[only available in Italian Edition]
edited by Franco Archibugi

Edizioni Lavoro, 1979



In 1977-78, the Italian Trade Unions, divided by history and ideology, seemed to re-cover a position of a unity of policies, which caused them to hope for a future unity of actions and maybe even a reunification. Moreover, it seemed that they were willing to re-cover this terrain of a reunification, together managing a research activity based on a concept of planning, by means of constituting a common study Centre of planning, on behalf of the “Joint Federation of Trade Unions” (Italian: Federazione Sindacale Unitaria) – later sadly neglected – in order to take Trade Unions from the rather traditional and obsolete traditional negotiation agendas (more and more insignificant in a post-industrial society) to new agendas, those of plans conducts or simply negotiation. For this, it would have been necessary levels of high capacity on the side of the State and its institutions, specialised in managing information and study based on which to carry out social negotiations; and equally high capacity on the side of the Trade Unions, those of managers or workers, in order to have the necessary competency and knowledge to support such negotiations.
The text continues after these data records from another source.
| Formula | Symmetry | Method | Remark | Mixing enthalpy with respect to Pna21 ZnSiN2 and Pna21 MgSiN2 [meV/atom] |
|---|---|---|---|---|
| ZnMgSi2N4 | Pc, #7 | r2SCAN | doubtful: it includes the strain energy of another functional's geometry | -3.540 |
A neutral Ge-on-Sb antisite in Sr5Ge2Sb (space group Fmmm) (32-atom cell) was studied in r2SCAN meta-GGA, where its density of states within about 0.4 eV of the Fermi level equals 0.287 states/eV per atom.
tetragonal Y2ScZn (space group P4mm) was studied in N12, where its density of states within about 0.4 eV of the Fermi level equals 1.299 states/eV per atom.
rhombohedral Zr4NbCN4 (space group R-3m) was studied in TM, where its density of states within about 0.4 eV of the Fermi level equals 0.327 states/eV per atom.
Within r2SCAN+rVV10, a neutral N vacancy (V_N) in tetragonal La2MnAuN (space group P4/mmm) (periodic cell with 30 atoms) is found to have a density of states within about 0.4 eV of the Fermi level of 0.678 states/eV per atom, a spin polarisation near the Fermi level of -11.50 %, a net spin moment of the cell of 22.84 μB and a largest spin moment on one atom of 3.771 μB.
Within DFT (PBEsol), BaIrPtGa2 (space group P4/nmm) is found to have a density of states within about 0.4 eV of the Fermi level of 0.453 states/eV per atom.
Within DFT-LDA, an As substitutional on Si (As_Si) in tetragonal CeMo2CSi2 (space group P4/mmm) (1 in every 8 substituted) is found to have a density of states within about 0.4 eV of the Fermi level of 1.471 states/eV per atom.
A neutral Pt vacancy (V_Pt) (next to 3 Ag and 9 Pt) in rhombohedral Pt4Ag (space group R-3m) (periodic cell with 35 atoms) was studied in r2SCAN meta-GGA, where its density of states within about 0.4 eV of the Fermi level equals 1.124 states/eV per atom.
A neutral Fe vacancy (V_Fe) in cubic FeZrF6 (space group Fm-3m) (periodic cell with 32 atoms) was studied in r2SCAN+rVV10 (remark: doubtful: the run may have ended in a false, metastable or unconverged electronic or spin state), where its density of states within about 0.4 eV of the Fermi level equals 0.277 states/eV per atom and its spin polarisation near the Fermi level equals -100 %.
A Zr substitutional on vanadium (Zr_V) in orthorhombic TaV2Ge6 (space group C222) (1 in every 8 substituted) was studied in r2SCAN meta-GGA, where its density of states within about 0.4 eV of the Fermi level equals 0.409 states/eV per atom.
A Sc substitutional on Ti (Sc_Ti) in tetragonal TiRuPtAl (space group P4mm) (1 in every 8 substituted) was studied in r2SCAN+SOC, where its density of states within about 0.4 eV of the Fermi level equals 0.428 states/eV per atom.
Within DFT (PBEsol), orthorhombic YPt2Si (space group Pnma) is found to have a density of states within about 0.4 eV of the Fermi level of 0.374 states/eV per atom.
Within r2SCAN meta-GGA, orthorhombic Sc4AuGa3 (space group Pmm2) is found to have a density of states within about 0.4 eV of the Fermi level of 0.725 states/eV per atom.
Within DFT (PBEsol), tetragonal Nb3Rh (space group P4/mmm) is found to have a density of states within about 0.4 eV of the Fermi level of 0.892 states/eV per atom.
orthorhombic TiNi4Cu3 (space group Fmmm) was studied in DFT-LDA, where its density of states within about 0.4 eV of the Fermi level equals 0.627 states/eV per atom.
A neutral Pt-on-Ta antisite (Pt_Ta) in orthorhombic TaMoCo4Pt2 (space group Amm2) (periodic cell with 32 atoms) was studied in r2SCAN+rVV10, where its density of states within about 0.4 eV of the Fermi level equals 0.624 states/eV per atom, its spin polarisation near the Fermi level equals -0.61 %, its net spin moment of the cell equals 19.61 μB and its largest spin moment on one atom equals 1.636 μB.
Within HSE06 hybrid DFT, trigonal Cr3N (space group P312) is found to have a density of states within about 0.4 eV of the Fermi level of 0.654 states/eV per atom.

First-principles data

When Ba2Zn4Sn3Bi [P-4m2] is calculated with DFT (r2SCAN), the Fermi-level density of states g(EF) in the presence of SOC is 0.19 per eV per atom.
We ran r2SCAN+rVV10 on triclinic C4H12N6O3 [No. 2] and found that its C45 is 1.3 GPa, its C46 is 0.7 GPa and its C56 is 1.8 GPa.
We ran DFT (r2SCAN) on tetragonal Ir1 Nb1 Rh2 [No. 123] and found that its atomic volume is 14.6 A^3/atom.
When rhombohedral Na6 Np1 O6 [No. 148] is calculated with DFT (r2SCAN), the formation energy is -2.21 eV/atom.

DFT results

## MoSeTe, sheet
HSE06@PBE results
calculated E_g^dir: 1.635 eV

## cubic BaTiO3 (Pm-3m)
GW (G0W0@PBEsol) results
calculated E_g^dir: 3.212 eV
lab value: band gap = 3.41 eV (thermal gap from high-temperature equilibrium conductivity (above 600 C), conductivity minimum vs PO2)

## O2Si (P6422), uniaxial strain ε = -0.5% along [11-20]
GGA-PBEsol results
calculated E_g^dir: 5.710 eV
lab value: unstrained O2Si (P42/mnm): optical gap = 8.75 eV (single crystal, 290 K, optical absorption threshold)

## anatase HfO2, P = 9 GPa
WC results
calculated E_g^dir: 4.612 eV
lab value: HfO2 (phase not stated) at ambient pressure: smallest direct gap = 5.9 eV

## tin germanide Sn3Ge5 (Pm), +4.5% [100]/[010] shear strain
PBEsol0 results
calculated E_g^dir: 1.070 eV

## ferroelectric LiO3Ta (R3c), -4.5% equibiaxial strain in (0001), other strain components zero
HSE06@PBE results
calculated E_g^dir: 5.971 eV
lab value: unstrained LiO3Ta (R3c): smallest direct gap = 4.9 eV (298 K)

## monoclinic Bi2O3, (010)-plane biaxial strain: -3%
AM05 results
calculated E_g^dir: 2.347 eV
lab value: unstrained Bi2O3 (β, tetragonal, P-421c): band gap = 2.58 eV

## GeO2Zn (R-3m)
r2SCAN meta-GGA results
calculated E_g^dir: 0.922 eV

## indium gallium nitride InGaN2 (P-4m2), +1% equibiaxial strain in (001), other strain components zero
r²SCAN+D4 results
calculated E_g^dir: 0.609 eV
lab value: In0.5Ga0.5N (alloy, wurtzite, P63mc): band gap = 1.75 eV (film, 295 K, optical absorption)

## N8Si3Zr3 (Imm2)
HSE06@PBE results
calculated E_g^dir: 2.487 eV

## Al4SSeTe2 (P3m1), P = 2 GPa
HSE06@PBE results
calculated E_g^dir: 1.917 eV

## La2ScAlO6 (I4/m), +1% biaxial strain in the (001) plane
GGA-PBE results
calculated E_g^dir: 3.655 eV

## Al2PSb (R3m), P = 2 GPa
LAK results
calculated E_g^dir: 1.065 eV

## Mo2SeTe3 (P3m1), +2.4% equibiaxial strain in (0001), other strain components zero
HSE06@PBE results
calculated E_g^dir: 1.157 eV

## scandium indium nitride ScInN2 (P4/mmm)
HSE06 hybrid DFT results
calculated E_g^dir: 2.116 eV

## indium aluminum nitride InAlN2 (P3m1), uniaxial strain ε = +2% along [0001]
GGA-PBE results
calculated E_g^dir: 0.703 eV
lab value: Al0.5In0.5N (alloy, wurtzite, P63mc): optical gap = 2.56 eV (film, sputtered on sapphire, degenerate n-type 10^20-10^21 cm-3, Burstein-Moss shifted)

Prof. Archibugi, collecting the writings in this booklet, who was actually, already as a young man, employed to assist the Italian Free Trade Unions in their study and education activities, was called to participate – so it seemed to him at least – in the new efforts, from which were born some writings here collected and entitled, The trade unions “Demand” for “Planning” relations (with the public authorities), to be put on the agenda of political and social negotiations.
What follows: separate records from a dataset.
First-principles data

- AgInS2 (Pna21), (110) surface, 10.6 Å film: r²SCAN+rVV10 specific surface energy 0.66 J/m^2
- ZrSiC$_{2}$ (P6$_{3}$mc): SevenNet-l3i5 (machine-learned potential) bulk modulus B$_{0}$ 143 GPa
- zinc-blende ZnTe: Stillinger-Weber (force field) cell volume per atom 28.4 Å^3/atom; vs observed: volume = 28.22 Å³/atom (diffraction)
- AlTaO$_{4}$ (I4$_{1}$md), (110) surface plane, 4.6 Å thick film: HSE06@PBE calculated electronic band gap 5.75 eV
- Hf$_{2}$ZrS$_{4}$Te$_{2}$ (C2/m), ultrathin sheet, N = 2 layers: HSE06@PBE CBM depth below vacuum 4.65 eV
- TiMo3S8 (P-6m2), Nb substituting for Mo (site 2 of 2), 16.7% Nb: LDA density of states within about 0.4 eV of the Fermi energy 0.227 states/eV per atom
- MgCu2-type CaAl$_{2}$, zirconium replacing calcium, doped with 12.5% zirconium: r²SCAN unit cell dimension a 7.904 angstrom, avg. dopant–NN distance (16 neighbors) 3.261 angstrom, relative change in volume per atom -2.829 %
- SiC (Cm), Sb substituting for Si (site 3 of 4), 1 in 16: GGA-PBEsol substitutional energy 4.04 eV
- Fe$_{6}$PtPd (P4/mmm), silver replacing platinum, substitution level 1/4: PET-OMat-S (machine-learned potential) substitutional energy 1.67 eV
- PtPdSi2 (Pmn21), (100) surface, 8.8 Å film: GGA-PBEsol E$_{vac}$ − E$_{F}$ 4.93 eV
- SnCuO$_{2}$ (P4mm), ultrathin sheet, N = 2 layers: PBE+D3(BJ) (remark: doubtful) E$_{vac}$ − E$_{F}$ 5.16 eV
- GeSi$_{2}$N$_{4}$ (P2$_{1}$/m), (100) surface plane, 13.5 Å thick film: RPBE+D3 (remark: doubtful: it includes the strain energy of another functional's geometry) specific surface energy 2.25 J/m^2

This prospect of a renewal both of the traditional economic policy and of trade union actions stranded on the sandbanks of a suddenly arisen “economic compromise”, in which the Left (substantially represented by the Communist Party) and the Right (the political, economic establishment) put into practice a serial of agreements on insignificant and ungovernable objectives and criteria of macro-economic policies, which constituted the negation of a true and effective, negotiated programmatic approach.